Epsilon delta language of limits approaching infinity

I understand the concept of how to write limits in epsilon delta style when you have a limit like this, $\lim_{x\to x_0} f(x) = f(x_0)$. But how would I write it when $\lim_{x\to \infty} f(x) = c$, for example? Would it be enough to show that $f(x)$ is bounded above or below? That is, would it be enough to show that $\exists M\in \Bbb R$ s.t. $\forall x\in \Bbb R, f(x) \lt M$ or $f(x) \gt M$? My professor hasn't really explained a whole lot about limits at $\infty$, so I am looking for outside advice. Any help will be appreciated! Thanks.
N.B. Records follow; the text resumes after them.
Calculations on Au₄MnSc (space group No. 123) with DFT (r2SCAN) yield a volume of 18 Å³ per atom.

Calculations on Ba2Mg5Ag4 (space group Fmmm) with DFT (r2SCAN) yield a reflectance (450 nm) of 65 %, a reflectance (550 nm) of 69 %, a reflectance (633 nm) of 71 % and a reflectance (650 nm) of 71 %.

Calculations on Sr6BiSb2P (space group P21/c) with r2SCAN+rVV10 yield a calculated band gap of 1.1 eV.

With r2SCAN+U, we obtain for FeAs₃O₉ (space group No. 9) a mean spins with what they induce (Fe) of 5 μB.

With DFT (r2SCAN), we obtain for ZnPdRhY (space group No. 216) an absorption of a small sphere in water (400 to 700 nm) of 22 μm²/μm³ and an absorption of a small sphere in water (700 to 1350 nm) of 6.0 μm²/μm³.

Calculations on InCdIO₆ (space group No. 163) with DFT (r2SCAN) yield a mean Bader basin volume (Cd) of 14.9 Å³, a mean Bader basin volume (In) of 11.8 Å³, a mean Bader basin volume (I) of 8.5 Å³ and a mean Bader basin volume (O) of 13.6 Å³.

Calculations on stannite MnCu₂GeTe₄ with r2SCAN+rVV10 shifted to the HSE06 gap yield a refractive index at 589 nm (across c) of 3.06 and a refractive index at 589 nm (along c) of 3.13.

Calculations on HfTiNb3 (space group Cmcm) with DFT (r2SCAN) yield a states at the Fermi level of 1.51 per eV per atom.

Calculations on Al₂CuBa (space group No. 166) with DFT (r2SCAN) yield a permittivity at 633 nm (ε1) of 1.4 and a permittivity at 633 nm (ε2) of 11.

Calculations on 6H-Ta₂Ba₄O₉ (space group No. 176) with DFT (r2SCAN) yield a bulk modulus of 82 GPa.

Calculations on Cm₃CoAl₃Ge₂ (space group No. 189) with DFT (r2SCAN) yield a site moments (Cm) of 6.75 μB, a site moments (Co) of 0.43 μB, a site moments (Al) of -0.03 μB and a site moments (Ge) of -0.09 μB.

Calculations on SrBa₄F₁₀ (space group No. 87) with r2SCAN+SOC yield a valence spin splitting of 0.00 meV, a valence spin splitting coefficient α of 0.00 eV Å, a conduction spin splitting of 0.00 meV and a conduction spin splitting coefficient α of 0.00 eV Å.

With r2SCAN+rVV10, we obtain for Sn₂GaMnS₅ (space group No. 36) an elastic constant (C44) of 17.9 GPa, an elastic constant (C55) of 21.5 GPa and an elastic constant (C66) of 21.1 GPa.

Calculations on LaNb6Sn5 (space group R-3m) with DFT (r2SCAN) yield an interband ε2 (0.5 eV) of 65, an interband ε2 (0.75 eV) of 47, an interband ε2 (1 eV) of 37, an interband ε2 (1.25 eV) of 28, an interband ε2 (1.5 eV) of 25 and an interband ε2 (2 eV) of 19.

With DFT (r2SCAN), we obtain for Ti2FeRu (space group P4/mmm) a log moment slope with log volume of 6.49 and a hydrostatic bulk modulus of 183 GPa.

Calculations on Hg₃AgSbO₆ (space group No. 167) with r2SCAN+SOC yield a r2SCAN gap with the coupling of 1.19 eV.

diamond cubic Si (Fd-3m), Sc on Si's site, charge 0, spin 1/2, about Cs symmetry, nucleus: Sc with 4 Si at 2.61 to 2.67 Å, part of the defect, 2.67 Å from the atom with the most spin | r2SCAN on HSE06 geometries (remark: sensitive to the k-mesh) | N↑ − N↓ in the atom's Voronoi cell 0.188 electrons
4H-carborundum, Cl(C), 4H polytype, charge +2, spin 1/2, on the hexagonal site of C, about Cs symmetry, nucleus: Si with 4 C at 1.87 to 1.90 Å, 3.15 Å from the atom with the most spin, mean of 2 alike | HSE06 | N↑ − N↓ in the atom's Voronoi cell 0.014 electrons | s-projected spin magnetization within the atom's PAW sphere 0.002 electrons | spin-up minus spin-down p occupation in the atom's PAW sphere 0.004 electrons | d-orbital spin population in the atom's PAW sphere 0.002 electrons
m-hafnium dioxide, Fe(i), charge -1, spin 1/2, about C1 symmetry, nucleus: Hf with 7 O at 2.04 to 2.25 Å, 4.43 Å from the atom with the most spin | PBEsol on HSE06 geometries | N↑ − N↓ in the atom's Voronoi cell 0.008 electrons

The statement $\displaystyle\lim_{x\rightarrow\infty}f(x)=c$ means for every $\varepsilon>0$ there exists an $x_0$ such that $|f(x)-c|<\varepsilon$ whenever $x>x_0$.
Just being bounded certainly won't be enough to make a reasonable definition of a limit at infinity: The sine function is bounded on $\mathbb{R}$, but it keeps oscillating back and forth between $-1$ and $1$, so it's not sensible to say it has a limit at infinity.
$$\lim_{x \to c} f(x) = L$$
if for all $x$ really close to $c$, $f(x)$ is really close to $L$. The same idea holds at infinity: For $x$ close to infinity (namely, really large), we want $f(x)$ close to $L$. I'll leave it to you to translate exactly what this means, more formally.